» WHAT THE EXERCISE ASKS
According to the passage on the boundaries of takings, what is the single strongest example of government appropriation of private property that is ordinarily not treated as requiring compensation?

» PASSAGE TO READ
——

4  The boundaries of takings

This section reviews issues around when a government action becomes a taking. This is particularly difficult for regulatory takings where the nature of the property right can be crucial to the judgement.

4.1  When is a regulation not a taking?

Some cases of government appropriation of private property are ordinarily not treated as requiring compensation. The single strongest example is general taxation. This is in theory a taking, as private property is compulsorily acquired. The empowerment of parliamentary representatives to levy such impositions for public benefit, and the fact that both the burden and the benefits are spread across all members of the public effectively providing in-kind compensation, mean however that it is generally accepted. In addition, to compensate other than in kind for losses which arose through taxation would create an absurd circular effect and render government impossible.[22]

Deregulation is not normally considered a taking, although regulation can be. The government has not, by passing a law, created an enforceable contract with the beneficiaries of that law (Wilkinson, 2001). There are nevertheless situations where compensation or transitional arrangements are used to reduce opposition to deregulatory moves. Action by private individuals that creates competitive harm is also not a common law taking. No force has been used to deter customers; rather the competitor has simply “expanded the set of legitimate alternatives open to them” (Epstein, 1985, emphasis in original).

——

» THE DATA

Simulation summary

[PBE] wurtzite BN (remark: doubtful: it includes the strain energy of another functional's geometry): total-energy difference E − E_Fmm2 = 68.39 meV per atom
[PW91] InGaS2, sheet: computed smallest direct gap = 2.186 eV
[MACE-MPA-0+D3(BJ) (machine-learned potential)] ZnS (P3m1): formation enthalpy = -0.87 eV per atom; vs expt.: ZnS (phase not stated): formation enthalpy = -205.98 kJ/mol (298.15 K)
[WC] hcp Pt (P63/mmc): electronic density of states near the Fermi level (within about 0.2 eV) = 1.855 states/eV per atom, avg. Fermi velocity vF = 3.821 10⁵ m/s
[MACE-MPA-0 (machine-learned potential)] Na₂LaNdO₄ (I4̄m2): formation enthalpy = -2.81 eV per atom
[rev-vdW-DF2] ordered Sn₀.₅Si₁.₅GeC (Pm), at 5 GPa: electronic density of states near the Fermi level (within about 0.2 eV) = 0.238 states/eV per atom
[PBE] ErFe₂SiC (Cmcm): unit cell dimension a = 3.717 Å, unit-cell edge length b = 10.40 Å, lattice constant c = 6.693 Å
[PBEsol] NaCl-type SnS: Voigt–Reuss–Hill shear modulus = 33.76 GPa, Hill-averaged Young's modulus = 85.46 GPa, second-order elastic constant C11 = 155.2 GPa, second-order elastic constant C12 = 13.67 GPa, second-order elastic constant C44 = 19.53 GPa, Poisson's ratio (Voigt–Reuss–Hill average) = 0.266; vs expt.: SnS (Pnma): shear modulus = 23.11 GPa (polycrystal, 97% dense, ultrasonic speeds), Young's modulus = 39.6 GPa (ultrasonic pulse echo), Poisson's ratio = 0.37 (ultrasonic pulse echo)
[PBEsol] ordered Cs₀.₅K₀.₅GeCl₃ (P4/mmm): reciprocal of the direction-averaged inverse hole effective mass = 0.055 m_e
[PBE] TiNiGe₂Si₂ (C2): electronic density of states near the Fermi level (within about 0.2 eV) = 0.568 states/eV per atom
[PET-OMat-S (machine-learned potential)] Mg₃Li₂Au (P3̄m1), -1.5% biaxial strain in the (10-10) plane: E_strain = 2.259 meV per atom, mean in-plane stress (negative in compression) = -1.339 GPa
[GW (G0W0@PBE)] ordered InP₀.₅As₀.₅ (P4̄m2): computed smallest direct gap = 0.584 eV
[PBE] ZnCl₂, 2D sheet: E_vac − E_CBM = 3.42 eV
[PBE+D3(BJ)] HfSnS₂Se₂ (P3m1), -2.4% biaxial strain in the (0001) plane: strain perpendicular to the (0001) plane = 1.316 %
[PBE] Sm₃Co₂B₆ (P6₃/m): mean atomic volume = 14.5 Å3/atom
[PET-OMat-S (machine-learned potential)] orthorhombic MgSiN₂ (Pna2₁), -1.2% biaxial strain in the (010) plane: mean atomic volume = 10.7 Å3/atom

——

» RESPONSE
General taxation.